# Thread: Integer Soultion to an equation...

1. ## Integer Soultion to an equation...

How many integer solutions (x1; x2; x3) are there to the equation :-

x1 + x2 + x3 = 25

with all xi satisfying 0 < xi < 10?

2. Originally Posted by aamiri
How many integer solutions (x1; x2; x3) are there to the equation :-

x1 + x2 + x3 = 25

with all xi satisfying 0 < xi < 10?
Maybe not the most elegant, but:

The lowest possible for x1 is 5, forcing (x2,x3)=(10,10).

Fix x1=6 then it's either (x2,x3)=(9,10) or (10,9)

Fix x2=7 then it's either (x2,x3)=(8,10) or (10,8) or (9,9)

As you can see there really aren't that many options if you continue in this manner.

3. ^^ Thanks for taking out time to reply.

So, in this case , do I just keep going in the same manner as you did?

Is there any other way of doing this ?

4. Originally Posted by aamiri
^^ Thanks for taking out time to reply.

So, in this case , do I just keep going in the same manner as you did?

Is there any other way of doing this ?
Well for these numbers I think it's fine to continue in the same manner, it's quick enough. For an extended problem like

x1 + x2 + ... + x7 = 39

one approach if you are allowed a computer is to solve recursively. For other ways to solve, maybe someone else will chime in.

5. Originally Posted by aamiri
How many integer solutions (x1; x2; x3) are there to the equation :-

x1 + x2 + x3 = 25

with all xi satisfying 0 < xi < 10?
A generating function solution requires the least thought, in my opinion.

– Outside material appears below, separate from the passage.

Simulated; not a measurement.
{"formula": "Na2US3", "space_group": "C2/m", "property": "plasma frequency and Fermi velocity", "method": {"name": "r²SCAN", "program": "The DFT code and BoltzTraP2 26.3.1", "known_error": "In our tests on 28 metals, its plasma frequencies missed the measured ones by 13% in the median and were mostly too high, most of all in the magnets Fe and FeSn, at 1.7 and 2.6 times the measured."}, "notes": ["BoltzTraP2 interpolated the bands from 4578 irreducible k-points. The sums over the Fermi surface are at 300 K, without spin–orbit coupling. The plasma frequency is Drude's, unscreened. All electrons are taken to have one mean free path λ, which isn't calculated. Correlations that make electrons heavier are left out.", "In reality an actinide's 5f bands are much changed by spin–orbit coupling and by correlation, which are left out, so these figures are only a rough guide wherever those bands reach the Fermi level.", "These are the figures of the magnetic order that is given, and can change much with that order.", "The remaining notes are on the crystal's structure and ground state.", "A partly filled 5f shell has several states in r²SCAN, and a calculation can end in one that is up to 0.1 eV per atom above the lowest, with another gap and another ranking of the magnetic orders.", "The ground state's moments on uranium are the spins alone, without the orbital moments that spin–orbit coupling brings. The real moments on uranium, and their order, may be quite different, or they may vanish.", "r²SCAN puts the filled 5f levels of uranium too high and the empty ones too low, which can close a gap, and then makes its magnetic order unreliable.", "The ground state's two gaps alone don't show whether spin–orbit coupling has inverted the bands.", "r²SCAN can give a metal moments that are too large, or that the real one lacks, and can choose the wrong order."], "caution": "Some of these results are doubtful; see the notes after them.", "structure": {"cell": {"a": 6.991, "b": 12.101, "c": 6.979, "beta": 109.66}, "sites": [["Na", "2a", 0, 0, 0], ["Na", "2d", 0, 0.5, 0.5], ["Na", "4g", 0, 0.3401, 0], ["U", "4h", 0, 0.1673, 0.5], ["S", "4i", 0.2219, 0, 0.7308], ["S", "8j", 0.2449, 0.1779, 0.2708]], "relaxed_in": "r²SCAN", "starting_structure": "a calculated one from the Materials Project"}, "values": {"plasma_frequency_eV": 0.39, "rms_fermi_velocity_1e5_m_per_s": 1.1, "resistivity_times_mean_free_path_1e-16_ohm_m2": 381, "lowest_plasma_frequency_eV": 0.12, "highest_plasma_frequency_eV": 0.48, "resistivity_times_mean_free_path_along_best_axis_1e-16_ohm_m2": 252, "resistivity_times_mean_free_path_along_worst_axis_1e-16_ohm_m2": null, "spin_polarisation_of_current_percent": 100}, "ground_state": {"method": "r²SCAN", "program": "dft", "energy_above_hull_meV_per_atom": 0, "magnetic_order": "ferromagnetic", "kind_of_order_is_decided_in_this_method": false}, "notes_on_the_results": {"notes": ["The plasma frequency is 0.48 eV along b, 0.45 along a and 0.12 normal to the ab plane, with a root mean square of 0.39.", "The resistivity times λ is 252 × 10⁻¹⁶ Ω m² along b, 278 along a and 3100 normal to the ab plane, with a harmonic mean of 381. A product of over 999 isn't given as a value, since it is only rough, and the k-mesh's noise can make it far too low.", "The mean plasma frequency is 0.39 eV for the majority spin and 0.00 eV for the minority spin, which add in squares. In these sums the two spins have 0.11 and 0.00 states per eV and atom. With one relaxation time, the current's spin polarisation is 100%, in favour of the majority spin.", "A plasma frequency under 0.2 eV may be mostly the k-mesh's noise.", "In this method it has few carriers, whose number rests on a slight overlap of the bands, so these figures are only rough.", "The remaining notes are on the crystal's structure and ground state.", "The magnetic order is undecided, since the lowest states are too close to rank with confidence.", "The ground state's bands, in r²SCAN, touch or overlap only slightly, and that functional can close a real gap."]}, "run_times": {"this_property": ["r²SCAN single point with band energies, 15 runs (12 atoms, 288 k-points, spin-polarised): from 54 s (bands at 88 k-points) to 2.6 min (bands at 763 k-points) on 16 vCPUs (AMD EPYC), summing to 25 min.", "BoltzTraP2, band interpolation and Boltzmann transport, 4 runs (12 atoms, 4 bands): from 2 s (214 irreducible k-points) to 11 s (1,568 irreducible k-points) on 4 vCPUs (AMD EPYC), summing to 19 s.", "BoltzTraP2, band interpolation and Boltzmann transport (12 atoms, 4 bands, 4,578 irreducible k-points): 80 s on 32 vCPUs (AMD EPYC).", "Together these used 7.5 vCPU-hours."]}}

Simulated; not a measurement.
{"formula": "BiInTeS2", "space_group": "P2_1/m", "property": "point defect", "of": {"defect": "Sn on Bi's site"}, "method": {"name": "HSE06 supercell at one k-point, with the atoms held where r²SCAN+rVV10 left them after a search in PBEsol, and corrected for its size", "program": "VASP 6.6.1, with our DFT code for the band gap and the permittivities, and pydefect 0.10.1 for the correction"}, "notes": ["Charges from +1 to −1 were calculated, in a supercell of 50 atoms whose images lie 11.0 Å apart. There, at one mean-value k-point, away from Γ, VASP relaxed nine defect structures with PBEsol, and then, with r²SCAN+rVV10, the best at each charge that the defect held. A relaxation stops, often at its first step in the second functional, once it is predicted to gain under 4 meV more in the first or 8 meV in the second, and that gain is counted. One that runs out of steps may have up to 50 meV left. The size correction (after Kumagai and Oba) uses a static permittivity of 20 to 109 by axis.", "Only the nearest neighbours are listed, so longer bonds may be left out.", "The remaining notes are on the crystal's structure and ground state.", "With spin–orbit coupling a gap in r²SCAN+rVV10 is usually too narrow, so it needn't be nearer the real one than the gap without."], "caution": "The crystal's structure or ground state is in some doubt; see the notes after the results.", "values": {"host_band_gap_eV": 1.61, "stable_charges": [1, -1], "further_charges_may_be_stable": true, "transition_levels": [{"charges": "+1/-1", "above_valence_band_eV": 0.75, "below_conduction_band_eV": 0.86}]}, "structure": {"cell": {"a": 6.748, "b": 5.321, "c": 7.947, "beta": 96.66}, "sites": [["Bi", "2e", 0.2416, 0.25, 0.4084], ["In", "2e", 0.1172, 0.25, 0.8619], ["Te", "2e", 0.4946, 0.25, 0.7628], ["S", "2e", 0.9015, 0.25, 0.5711], ["S", "2e", 0.9453, 0.25, 0.1215]], "relaxed_in": "r²SCAN+rVV10", "starting_structure": "a calculated one from the Alexandria database"}, "ground_state": {"method": "r²SCAN+rVV10", "program": "our DFT code", "energy_above_hull_meV_per_atom": 110, "magnetic_order": "none"}, "notes_on_the_results": {"notes": ["VASP then ran HSE06 on four of the defect's structures and on the perfect cell, with the atoms held. Those are the states that were stable in r²SCAN or might become so, and the hybrid hasn't tested any other charge. The valence-band top is the perfect cell's highest level, moved by r²SCAN's step from its k-point to the true top, and the gap of 1.6 eV is HSE06's by our DFT code. These values leave out spin–orbit coupling, which narrows the ground state's gap by 0.12 eV.", "As the Fermi level rises through the gap, the defect's charge goes from +1 to −1. (+1/−1) lies 0.75 eV above the valence-band top and 0.86 eV below the conduction-band bottom. It takes more than one electron at once, but there the charge 0 lies 0.09 eV higher, so near that a negative U isn't shown.", "Counting from the valence-band top, the study from r²SCAN+rVV10's energies, in the same gap, has (+1/−1) at 0.69 eV.", "At a charge of −1, it has 4 S at 2.79 to 2.88 Å and 3 Te at 3.25 to 3.55 Å, where Bi had 4 S at 2.76 to 2.85 Å and 3 Te at 3.12 to 3.56 Å. At a charge of +1, it has 4 S at 2.46 to 2.62 Å and 1 Te at 2.85 Å, where Bi had 4 S at 2.76 to 2.85 Å and 3 Te at 3.12 to 3.56 Å (of which 2 Te are now 4.14 Å away), and lies 0.7 Å off the site.", "The remaining notes are on the crystal's structure and ground state.", "Spin–orbit coupling narrows the gap in r²SCAN+rVV10 little, if at all. In our tests on such compounds of Pb, Bi or Po, that gap was typically 20 to 30% narrower than HSE06's, which may itself be too wide."], "on_the_method": {"known_error": "Twenty donors' levels were 0.13 eV from measured ones on average, but the eight deeper than 0.1 eV were 0.3 off and the worst 1.2."}}, "run_times": {"this_property": ["Our DFT code, r²SCAN single point, 2 runs (10 atoms): 6 s (36 k-points) and 17 s (150 k-points) on 4 vCPUs (AMD EPYC).", "Our DFT code, r²SCAN single point with band energies (10 atoms, 36 k-points, bands at 97 k-points): 9 s on 16 vCPUs (AMD EPYC).", "Our DFT code, r²SCAN single point with band energies, 4 runs (10 atoms): from 9 s (36 k-points, bands at 10 k-points) to 22 s (36 k-points, bands at 67 k-points) on 4 vCPUs, summing to 55 s.", "Our DFT code, HSE06 single point with band energies (10 atoms, 75 k-points, bands at 9 k-points): 6.4 min on 16 vCPUs (AMD EPYC).", "Our DFT code, r²SCAN DFPT Γ-point phonons, permittivity and Born charges with their ground state (10 atoms, 60 k-points, 280-point k-mesh for the density and further k-points of its own for the field's response): 98 s on 16 vCPUs (AMD EPYC).", "Our DFT code, r²SCAN DFPT Γ-point phonons with their ground state (10 atoms, 210 k-points): 56 s on 16 vCPUs (AMD EPYC).", "pydefect, finite-size charge corrections, 19 runs: 2 to 4 s each on 4 vCPUs (AMD EPYC), summing to 54 s.", "Its runs, timed or not, include those on the perfect crystal, and the semilocal search for the defect's structures."]}}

Suppose, more generally, we want to count the integer solutions to
$x_1 + x_2 + x_3 = r$
where $0 \leq x_i \leq 10$;
let's say the number of solutions is $a_r$.
Then $a_r$ is the coefficient of $x^r$ in
$f(x) = (1 + x + x^2 + \dots + x^{10})^3$.

From here on it's just a matter of manipulating series:
$f(x) = \left( \frac{1-x^{11}}{1-x} \right) ^3$
$= (1- x^{11})^3 (1-x)^{-3}$
$= (1 - 3 x^{11} + 3 x^{22} - x^{33}) \sum_{i=0}^{\infty} \binom{3+i-1}{i} x^i$

Picking out the coefficient of $x^{25}$ from this expression, we can see it is

$a_{25} = \binom{27}{25} - 3 \binom{16}{14} + 3 \binom{5}{3}$.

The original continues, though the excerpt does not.